Nairobi, September 26

Celebrated comedian Lawrence Macharia, famously known by his stage name Terence Creative, has revealed that he was engaged in an illegal business at a tender age.

Mr Macharia, who has recently created ripples in the Kenyan comedy industry with his Wash Wash video, is one of the creative directors of the famed Churchil Show - hosted by Daniel 'Churchil' Ndambuki of Laugh Industry.

The comedian's Wash Wash video depicts how Kenyans, for the love of quick success and money, are swindled by foreigners from some Central and West African countries.

In the video, gullible Kenyans are seen investing millions of shillings through the foreigners only to realise the commodities they received and were to make them astronomical profits were all fake.

https://youtu.be/b2--YDDcPK0

In a narration on his facebook page, the creative says that when he was six years old and was living with his grandmother, who recently passed on as he was building a house for her, he would be sent by his granny to make delivery of locally brewed illegal liquor, fully dressed in his school uniform.

Mr Macharia narrates the illegal liquor, known to many as Chang'aa and is famous with the residents of informal settlements, was his grandmother's main business.

"We grew up in the slum - Mlango Kubwa- my grandma used to sell chang’aa," he narrated, adding that she could send him to make the delivery while dressed up in school uniform so as not to attract the attention of police officers.

"Alikuwa ananituma nikiwa na school uniform naweka kwa bag, kumbe ilikuwa ndio askari wasinishike (She would send me while in full school uniform so that police officers would not arrest me)."
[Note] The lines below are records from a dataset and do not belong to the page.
NdMoO2(LaO4) (space group P21) | ML-r2SCAN shifted to the HSE06 gap | birefringence value (Δn) at λ = 589 nm: 0.042
PSe2 (space group C2/m) | ML-r2SCAN+rVV10 shifted to the HSE06 gap | birefringence value (Δn) at λ = 589 nm: 1.70
SnAgAsTe3 (space group P2_1/m) | ML-r2SCAN shifted to the HSE06 gap | birefringence value (Δn) at λ = 589 nm: 1.30
C6H4CsClO3 (space group P2_1/c) | ML-r2SCAN+rVV10 shifted to the HSE06 gap | birefringence value (Δn) at λ = 589 nm: 0.29
C11H15Sb3O6 (space group P-1) | ML-r2SCAN+rVV10 shifted to the HSE06 gap | birefringence value (Δn) at λ = 589 nm: 0.133
Si6H4CsClO3 (space group C2) | ML-r2SCAN+rVV10 shifted to the HSE06 gap | birefringence value (Δn) at λ = 589 nm: 0.222
Fe(NH3)6(SeCN)Cl2 (space group C2/m) | ML-r2SCAN+rVV10 shifted to the HSE06 gap | birefringence value (Δn) at λ = 589 nm: 0.206
B2Te6Ir6CS12 (space group P1) | ML-r2SCAN shifted to the HSE06 gap | birefringence value (Δn) at λ = 589 nm: 0.48
francium bismuth cadmium chloride (FrBiCdCl6) (space group P312) | ML-r2SCAN+rVV10 shifted to the HSE06 gap | birefringence value (Δn) at λ = 589 nm: 0.0181
potassium silver fluoride (K3AgF6) (space group P2_1/c) | ML-r2SCAN shifted to the HSE06 gap | birefringence value (Δn) at λ = 589 nm: 0.0110
Fe2O5 (space group Imm2) | ML-r2SCAN+U shifted to the HSE06 gap | birefringence value (Δn) at λ = 589 nm: 0.79
LiSi3GeAs4 (space group P3221) | ML-r2SCAN+rVV10 shifted to the HSE06 gap | birefringence value (Δn) at λ = 589 nm: 0.27
lead chromium fluoride (PbCr2F8) (space group C2/m) | ML-r2SCAN shifted to the HSE06 gap | birefringence value (Δn) at λ = 589 nm: 0.089
strontium bismuth phosphide (SrBi4P6) (space group C2/c) | ML-r2SCAN shifted to the HSE06 gap | birefringence value (Δn) at λ = 589 nm: 0.68
tin gold thorium telluride (SnAuThTe3) (space group Cmcm) | ML-r2SCAN+rVV10 shifted to the HSE06 gap | birefringence value (Δn) at λ = 589 nm: 0.85
potassium sodium cerium telluride (K3NaCe2Te6) (space group C2/m) | ML-r2SCAN shifted to the HSE06 gap+SOC | birefringence value (Δn) at λ = 589 nm: 0.44
TlMnF3 (space group P-1) | ML-r2SCAN+rVV10 shifted to the HSE06 gap | birefringence value (Δn) at λ = 589 nm: 0.033
YEuNaRb3Cl9 (space group Ama2) | ML-r2SCAN+rVV10 shifted to the HSE06 gap | birefringence value (Δn) at λ = 589 nm: 0.0125
Zn4Li3RbP6O21 (space group P4/nmm) | ML-r2SCAN shifted to the HSE06 gap | birefringence value (Δn) at λ = 589 nm: 0.0075
MgCa2Ge2O7 (space group P-42_1m) | ML-r2SCAN shifted to the HSE06 gap | birefringence value (Δn) at λ = 589 nm: 0.0240
Si5H15B10MoTi2 (space group P-1) | ML-r2SCAN+rVV10 shifted to the HSE06 gap | birefringence value (Δn) at λ = 589 nm: 0.60
Si11H15N3O6 (space group P-1) | ML-r2SCAN+rVV10 shifted to the HSE06 gap | birefringence value (Δn) at λ = 589 nm: 0.073
indium selenide (In2Se5) (space group C2/c) | ML-r2SCAN+rVV10 shifted to the HSE06 gap | birefringence value (Δn) at λ = 589 nm: 0.85
Nb2ScAl3P6O24 (space group R3) | ML-r2SCAN+U shifted to the HSE06 gap | birefringence value (Δn) at λ = 589 nm: 0.164
sodium yttrium bismuth telluride (Na2YBiTe4) (space group P2/m) | ML-r2SCAN+rVV10 shifted to the HSE06 gap | birefringence value (Δn) at λ = 589 nm: 0.75
N2H8SnP4O13 (space group P-1) | ML-r2SCAN+rVV10 shifted to the HSE06 gap | birefringence value (Δn) at λ = 589 nm: 0.026
SnCs2I2Cl4 (space group I4/mmm) | ML-r2SCAN+rVV10 shifted to the HSE06 gap | birefringence value (Δn) at λ = 589 nm: 0.208
RbHfAlBi2O7 (space group P21) | ML-r2SCAN shifted to the HSE06 gap | birefringence value (Δn) at λ = 589 nm: 0.084
B9H8C3N3Cl (space group P-1) | ML-r2SCAN+rVV10 shifted to the HSE06 gap | birefringence value (Δn) at λ = 589 nm: 0.197
Sb2MnPtO6 (space group P2_1/c) | ML-r2SCAN shifted to the HSE06 gap | birefringence value (Δn) at λ = 589 nm: 0.210
C12H34Cl2N4O2P2Zn (space group P-1) | ML-r2SCAN+rVV10 shifted to the HSE06 gap | birefringence value (Δn) at λ = 589 nm: 0.030
Se12H11NO2 (space group P2_1) | ML-r2SCAN+rVV10 shifted to the HSE06 gap | birefringence value (Δn) at λ = 589 nm: 0.35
Properties predicted by machine learning for known or invented materials (not first-principles results)

Calculations on Nb_i diffusion in CsKAgNbS4 (C2/c) (ion charge: 1, path: the easiest) with ML-HSE06 on a learned potential's paths yield a migration barrier of 0.81 eV.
Predictions of a model fitted to DFT for known or invented materials (not calculations):

[ML-DFT-r2SCAN] Ca9Al4 (Pbcn), (130) surface: surface energy σ = 0.69 J m-2
[ML-DFT-r2SCAN] IrPtAlSi3 (R3m), (11-20) surface: surface energy σ = 1.45 J m-2
[ML-DFT-r2SCAN] Co6IrPt (P21/m), (001) surface: surface energy σ = 2.19 J m-2
[ML-DFT-r2SCAN] LaBiO2S (P21/m), (100) surface: surface energy σ = 0.49 J m-2
[ML-DFT-r2SCAN] Cr2Co (I4/mcm), (100) surface: surface energy σ = 2.53 J m-2
[ML-DFT-r2SCAN] AuGa (Pnma), (101) surface: surface energy σ = 0.84 J m-2
[ML-DFT-r2SCAN] Tl3SbO4 (Imm2), (001) surface: surface energy σ = 0.16 J m-2
[ML-DFT-r2SCAN] CaPd2In (Fm-3m), (111) surface: surface energy σ = 0.92 J m-2
[ML-r²SCAN+rVV10] AgInSe2 (I-42d), (102) surface: surface energy σ = 0.47 J m-2
[ML-DFT (LDA)] AcNbO4 (P31m), (0001) surface: surface energy σ = 0.96 J m-2
[ML-DFT-PBEsol] Ga3B4 (P63/mmc), (0001) surface: surface energy σ = 0.45 J m-2
[ML-r²SCAN+D4] Na2GeB6P4 (P3m1), (11-20) surface: surface energy σ = 1.51 J m-2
Crystal & Space group & Method & Result \\
\hline
La$_{2}$CoRu$_{3}$Al$_{4}$ & #115 & ML-r2SCAN & sunlight absorbed by an opaque piece 40.4 % \\
YMg$_{2}$UTl$_{4}$Cl$_{12}$ & #4 & ML-r2SCAN+U shifted to the HSE06 gap & refractive index at long wavelengths 1.89 \\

He narrates she would go ahead to ask him to drink the illicit brew should those he was delivering to asked him to do so. He, however, says that she asked him to just taste with his tongue and feel how bitter it was.
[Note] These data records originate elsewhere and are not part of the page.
# ML estimates for real and hypothetical materials (not first-principles results)

According to ML-r2SCAN meta-GGA, the (1 1 1) surface of B3RhO6 (space group Ia-3) has an ionization potential of 6.41 eV.
At the ML-r2SCAN+rVV10 level, the (010) surface of Li6AsN (space group Cmcm) shows an ionization potential of 2.98 eV.
According to ML-r2SCAN+rVV10, the (001) surface of Sr5Ta2O10 (space group P21) has an ionization potential of 3.67 eV.
According to ML-r2SCAN meta-GGA, the (1 0 1) surface of bismuth sulfide (space group Pnma) has an ionization potential of 6.01 eV.
At the ML-r2SCAN+rVV10 level, the (11-20) surface of beryllium phosphide (space group P63mc) shows an ionization potential of 5.15 eV.
According to ML-r2SCAN+rVV10, the (0 0 1) surface of ScZnIn15Ga7As7Se25 (space group P-1) has an ionization potential of 5.76 eV.
At the ML-r2SCAN meta-GGA level, the (1 1 0) surface of lithium metaphosphate (space group C2/c) shows an ionization potential of 7.83 eV.
According to ML-r2SCAN meta-GGA, the (1 1 -3) surface of Y2ZnSiO6 (space group P21/c) has an ionization potential of 6.36 eV.
According to ML-r2SCAN+rVV10, the (0 1 0) surface of Cd2AuInTe4 (space group Pmn21) has an ionization potential of 5.24 eV.
At the ML-r2SCAN+rVV10 level, the (0001) surface of lanthanum lutetium oxide (space group R-3) shows an ionization potential of 3.40 eV.
At the ML-r2SCAN meta-GGA level, the (010) surface of CaV2O6 (space group Pbcn) shows an ionization potential of 7.95 eV.
According to ML-r2SCAN meta-GGA, the (0 1 0) surface of CuHg2SrO4 (space group P2/c) has an ionization potential of 4.98 eV.
At the ML-r2SCAN meta-GGA level, the (0 1 0) surface of Ba4CaBiSi8Ac4O28 (space group Fmm2) shows an ionization potential of 3.44 eV.
According to ML-r2SCAN+rVV10, the (1 3 0) surface of BaSrCaSb2 (space group Cmc21) has an ionization potential of 3.33 eV.
At the ML-r2SCAN meta-GGA level, the (2 2 -1) surface of iridium diphosphide (space group C2/c) shows an ionization potential of 5.31 eV.
According to ML-r2SCAN meta-GGA, the (31-42) surface of LuInO3 (space group R-3) has an ionization potential of 5.45 eV.
According to ML-r2SCAN meta-GGA, the (1 1 -1) surface of K3AuO2 (space group C2/c) has an ionization potential of 2.39 eV.
According to ML-r2SCAN meta-GGA, the (201) surface of Ca2SiB2O7 (space group P-421m) has an ionization potential of 6.23 eV.
At the ML-r2SCAN+rVV10 level, the (100) surface of Na2PrIO6 (space group P21/c) (remark: 4f levels left out) shows an ionization potential of 5.48 eV.
At the ML-r2SCAN meta-GGA level, the (11-20) surface of SrPdO3 (space group P63cm) shows an ionization potential of 4.41 eV.
According to ML-r2SCAN meta-GGA, the (1 1 -1) surface of LiY2CuSe4 (space group P2/m) has an ionization potential of 4.93 eV.
According to ML-r2SCAN+rVV10, the (0 0 1) surface of KAl6Cd3NO15 (space group P21/c) has an ionization potential of 5.38 eV.
At the ML-r2SCAN+rVV10 level, the (0 1 0) surface of CsAuO2 (space group Pmmm) shows an ionization potential of 2.48 eV.
According to ML-r2SCAN+rVV10, the (01-14) surface of Ac2TeS2 (space group P-3m1) has an ionization potential of 5.07 eV.
At the ML-r2SCAN meta-GGA level, the (010) surface of Ca3VN3 (space group Cmcm) shows an ionization potential of 2.24 eV.
According to ML-r2SCAN meta-GGA, the (001) surface of Na4RuO4 (space group I4/m) has an ionization potential of 3.17 eV.
According to ML-r2SCAN meta-GGA, the (1 1 2) surface of scheelite-type sodium perrhenate has an ionization potential of 8.21 eV.
At the ML-r2SCAN+rVV10 level, the (0 1 0) surface of SbPO5 (space group P212121) shows an ionization potential of 9.18 eV.
According to ML-r2SCAN+rVV10, the (0001) surface of Ba2P3O9I (space group P-3) has an ionization potential of 7.03 eV.
At the ML-r2SCAN meta-GGA level, the (1 1 2) surface of Li3InF6 (space group P21/c) shows an ionization potential of 8.73 eV.
At the ML-r2SCAN+rVV10 level, the (1 0 1) surface of cadmium hydroxide (space group P212121) shows an ionization potential of 6.08 eV.
According to ML-r2SCAN meta-GGA, the (0 1 0) surface of PrScSiO5 (space group P-1) (remark: 4f levels left out) has an ionization potential of 6.66 eV.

Mr Macharia says he started taking the illicit brew at that age despite him not liking it.

"Funny enough, sikuwahi penda chang’aa, nilianza kuikunywa nikiwa class 6 (I never liked chang'aa, but I started drinking it while I was in standard six)," he added.
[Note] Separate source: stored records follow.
Predictions of a model fitted to DFT for materials that may not exist

Within ML-r2SCAN and r2SCAN+rVV10, RaLiScTeSe₂ in #63 is found to have an optical polarizability of 25.2 Å³ per formula unit.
# Predictions of a model fitted to DFT for real and hypothetical materials (not calculations)

Crystal, Theory, Remark, Effective work function [eV]
crystalline NbTiN2 on amorphous ZrO2 with 2 O/nm² between them, ML-DFT-r2SCAN, a learned potential made the glass; this method failed a lab check, 4.19
AlIn on amorphous Al2O3, ML-DFT-r2SCAN, a learned potential made the glass; this method failed a lab check, 3.78
Ni3Tc on amorphous ZrO2, ML-DFT-r2SCAN, a learned potential made the glass; this method failed a lab check, 4.39
largely disordered RuTl on a HfO2 substrate, ML-DFT-r2SCAN, a learned potential made the glass; this method failed a lab check, 4.17
IrSi on a HfO2 substrate, ML-DFT-r2SCAN, a learned potential made the glass; this method failed a lab check, 4.08
Al3Mg on a ZrO2 substrate, ML-DFT-r2SCAN, a learned potential made the glass; this method failed a lab check, 3.58
Ir3Mg on an Al2O3 substrate, ML-DFT-r2SCAN, a learned potential made the glass; this method failed a lab check, 3.89
"MoTa on a ZrO2 substrate, with 7 interfacial O atoms per nm²", ML-DFT-r2SCAN, a learned potential made the glass; this method failed a lab check, 4.17
Ta3In on an Al2O3 substrate, ML-DFT-r2SCAN, a learned potential made the glass; this method failed a lab check, 4.02
crystalline W3TaC4 on a ZrO2 substrate, ML-DFT-r2SCAN, a learned potential made the glass; this method failed a lab check, 4.04
"crystalline AlTiN2 on an Al2O3 substrate, with 4.5 interfacial O atoms per nm²", ML-DFT-r2SCAN, a learned potential made the glass; this method failed a lab check, 5.17
Ca3Y on an Al2O3 substrate, ML-DFT-r2SCAN, a learned potential made the glass; this method failed a lab check, 3.28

ML-DFT-r2SCAN predicts that HfNbAlGeIr<sub>4</sub> (No. 123) has a formation energy with spin-orbit coupling of -0.72 eV/atom.
ML-DFT-r2SCAN predicts that Sr<sub>2</sub>(CN<sub>2</sub>)F<sub>2</sub> (No. 164) (T/K = 300) has a lattice thermal diffusivity of 2.46 mm²/s.
ML-DFT-r2SCAN predicts that CaMg4Pd (Pmma) has a net magnetic moment of 0.000 μB/atom.
ML-r²SCAN+rVV10 predicts that a scandium dodecaboride (100) [Fm-3m]/Nb<sub>3</sub>Si<sub>2</sub>(100) [P4/mbm] stack has a contact potential of 1.67 eV.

Estimates, from a fitted model

For each compound: ML-estimated elastic constant C44 [GPa]; ML-estimated thermal conductivity [W/(m K)]
Ca0.96Mn1.98Si is 51 5.1
Te0.75O0.25 is 18.4 1.6
Mo3Sb5.4Te1.6 is 76 4.0
B2CLuPd2 is 49.0 15
S6ScSr2Ta is 36.3 1.2
CrSi1.6Ni0.4 is 126 7.8
hexagonal Ag2V5 (P6_3/mmc) is 53 7.8
CoMnH6 is 30.8 4.5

The grandmother, he narrates, abandoned the business later after she became a frequent guest of the state with police officers always taking away her profit in form of bribes.

The comedian narrates how his grandmother even printed an obituary of a police officer identified only as Kinyanjui and who was then stationed at Pangani Police Station upon his demise, saying that he was notorious for arresting her and taking away the little money she made from the illegal trade.

He adds that since abandoning the illegal trade, the grandmother would later focus on her small scale retail, commonly known as Kibanda, and that is where she used to fed for them.